Silbert sees the campaign as something everyone in the cryptocurrency industry should rally behind, a form of “rising tide lifts all boats” thinking. Still, the ad ends with the narrator saying, “Go digital. Go Grayscale.”

The ad will begin airing nationally on linear cable and business news networks in the next week, plus on OTT streaming video platforms like Hulu.

A shot from Grayscale's 'Drop Gold' TV ad
A shot from Grayscale's 'Drop Gold' TV ad

Why frame it as bitcoin vs. gold?

Grayscale’s ad may leave viewers wondering, Why pitch bitcoin as a gold alternative? Gold is a physical commodity with hundreds of years of history; bitcoin is a digital currency created in 2009 that few Americans understand.

Silbert says it’s a response to long-entrenched framing of gold as an investment class. “There has been a very strong marketing push from the gold industry that gold is the only and the best store of value in periods of economic uncertainty,” he says. “That may be true. But now you have bitcoin, which, in our opinion, provides all the same attributes as gold—it’s fungible and scarce and you can’t counterfeit it—but the big difference is that bitcoin actually has utility. Gold doesn’t have much utility beyond jewelry. And gold doesn’t have the accessibility. Anyone with internet can access bitcoin. So what bitcoin may lack in history, it more than makes up with utility and accessibility.”

Of course, very few mainstream retailers accept bitcoin as payment. But using bitcoin to pay for goods is not what Silbert means by utility.

“We’re not making the pitch that you should buy your coffee with bitcoin,” he says. “We are saying that bitcoin is better at doing gold’s job than gold has been in the past few decades. We believe that in the long run, bitcoin will be a better store of value than gold.”

The ‘store of value’ case

That argument may not carry much weight with crypto critics. Bitcoin is indeed up 113% over the past two years, while gold is up just 2.5% in that time.
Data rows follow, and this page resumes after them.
Simulation summary

KRuO4 (I41/a), Cs substituting for K, 1 in 4 by r²SCAN => density of states within about 0.4 eV of the Fermi level 0.398 states/eV per atom, spin polarisation near the Fermi level 80.68 %, net spin moment of the cell 4 μB, largest spin moment on one atom 0.446 μB
SnZnSeTe (P63mc) by r2SCAN-L => mean electron effective mass 0.51 electron masses
rhombohedral Y3N2 (R-3m, #166), v_Y (q = 0) (3-fold site), simulation box of 35 atoms by HSE12s => density of states within about 0.4 eV of the Fermi level 0.466 states/eV per atom
hexagonal YGa2 (P6/mmm, #191) by r²SCAN => volume 20.8 Å³ per atom [lab value: volume 21.10 Å³/atom (diffraction)]
triclinic LiMgRh2Zn2 (P1, #1) by PET-MAD-S 1.6 (machine-learned potential) => bulk modulus 107 GPa
cubic HfTaFe4 (F-43m, #216), Zn_Fe, 1-in-16 replacement by HSE06 => density of states within about 0.4 eV of the Fermi level 0.482 states/eV per atom, spin polarisation near the Fermi level 19.20 %, largest spin moment on one atom 2.935 μB
tetragonal YFe2Ge2(100) surface (I4/mmm, #139), 7.9 Å thick by PBEsol => surface energy 1.90 J/m²
rhombohedral Cr3GaTiSe8 (R3m, #160) by Hartree-Fock => largest spin moment on one atom 3.208 μB
tetragonal Ni3Si(100) surface (I4/mmm, #139), 3.5 Å thick by r²SCAN => mean distance to the nearest neighbour 2.308 Å, distance between the film's outermost nuclei 2.430 Å, shortest distance between two atoms 2.273 Å
orthorhombic La3Bi2Te (Immm, #71), Te_i (q = 0), 30-atom host supercell, chemical potentials taken from the elemental phases by PBEsol => formation energy 1.65 eV
rhombohedral NaFe2BiO6 (R3, #146), v_Fe (q = 0) (site 1 of 2), simulation box of 40 atoms by r²SCAN => net spin moment of the cell 24 μB, largest spin moment on one atom 3.437 μB
triclinic Nb2O5 (P-1, #2), Sn_Nb, 1-in-8 replacement by PET-OMat-S (machine-learned potential) => substitution energy 5.05 eV
tetragonal VGe2 (I4/mmm, #139), Va_V (q = 0), simulation box of 27 atoms by r²SCAN => density of states within about 0.4 eV of the Fermi level 0.580 states/eV per atom
tetragonal YRh2Sn (I4/mmm, #139), Ga_Sn, 1-in-8 replacement by r²SCAN => density of states within about 0.4 eV of the Fermi level 0.387 states/eV per atom
KCuS (Pnma), Cd substituting for Cu, 1 in 8 by PBEsol => net spin moment of the cell 0.934 μB, largest spin moment on one atom 0.133 μB
monoclinic Ag5Al (C2/m, #12) by PBEsol => density of states within about 0.4 eV of the Fermi level 0.270 states/eV per atom
cubic YbHg (Pm-3m, #221), Hg_i (q = 0), simulation box of 32 atoms by PBEsol (remark: doubtful: the average over energy may be far from the value at the Fermi level itself, and can even change the other way) => density of states within about 0.4 eV of the Fermi level 4.807 states/eV per atom
Cs2SrZn2Se4 (C2/m), (010) surface, 4.2 Å film by MS0 => ionization potential 4.46 eV
trigonal Ta4NbCN4 (P3m1, #156), Mo_Nb, 1-in-4 replacement by LAK (remark: doubtful: it includes the strain energy of another functional's geometry) => substitution energy 0.43 eV
trigonal Zr3Ti3GeSi2 (P31m, #157), v_Ti (q = 0), simulation box of 27 atoms by TASK => density of states within about 0.4 eV of the Fermi level 0.699 states/eV per atom
cubic Li3BaNb4O12 (Im-3, #204), Au_Li, 1-in-6 replacement by r²SCAN => lattice constant a 7.779 Å, mean distance from the doped site to its 4 nearest neighbours 2.336 Å, change in volume per atom 2.257 %
BaSr3SeTe3 (Amm2) by PBEsol => transverse speed of sound in a polycrystal 2.097 km/s, elastic Debye temperature 210.0 K
monoclinic AuSn3 (C2, #5), v_Au (q = 0) (site 2 of 3), simulation box of 32 atoms by PBEsol => mean outward shift of the defect site's first shell of neighbours -0.067 Å, largest shift of a host atom 0.457 Å
monoclinic ZrSn3S4Se4 (C2/m, #12) by MACE-MPA-0 (machine-learned potential) => formation energy -0.60 eV per atom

Bitcoin believers also like to point to how much the coin is up over a much longer period: 1,130% in the past five years. But the “store of value” argument wasn’t so convincing for bitcoin in 2018, when it fell more than 70% in value.

Silbert acknowledges that bitcoin’s volatility has concerned mainstream investors. But he’s confident bitcoin will prove itself as a store of value, and sees that use case—not its use as a daily currency, and not even the much-hyped applications of the underlying blockchain technology—as the primary way to take it mainstream.

“I hope one day we’re using distributed ledger and blockchain to do all the things people say it will do,” Silbert says, “but there is still limited traction around the use of blockchain for anything other than speculative purposes. The store-of-value use for bitcoin is the best use case. So we are hopeful that the industry will embrace and get behind this.”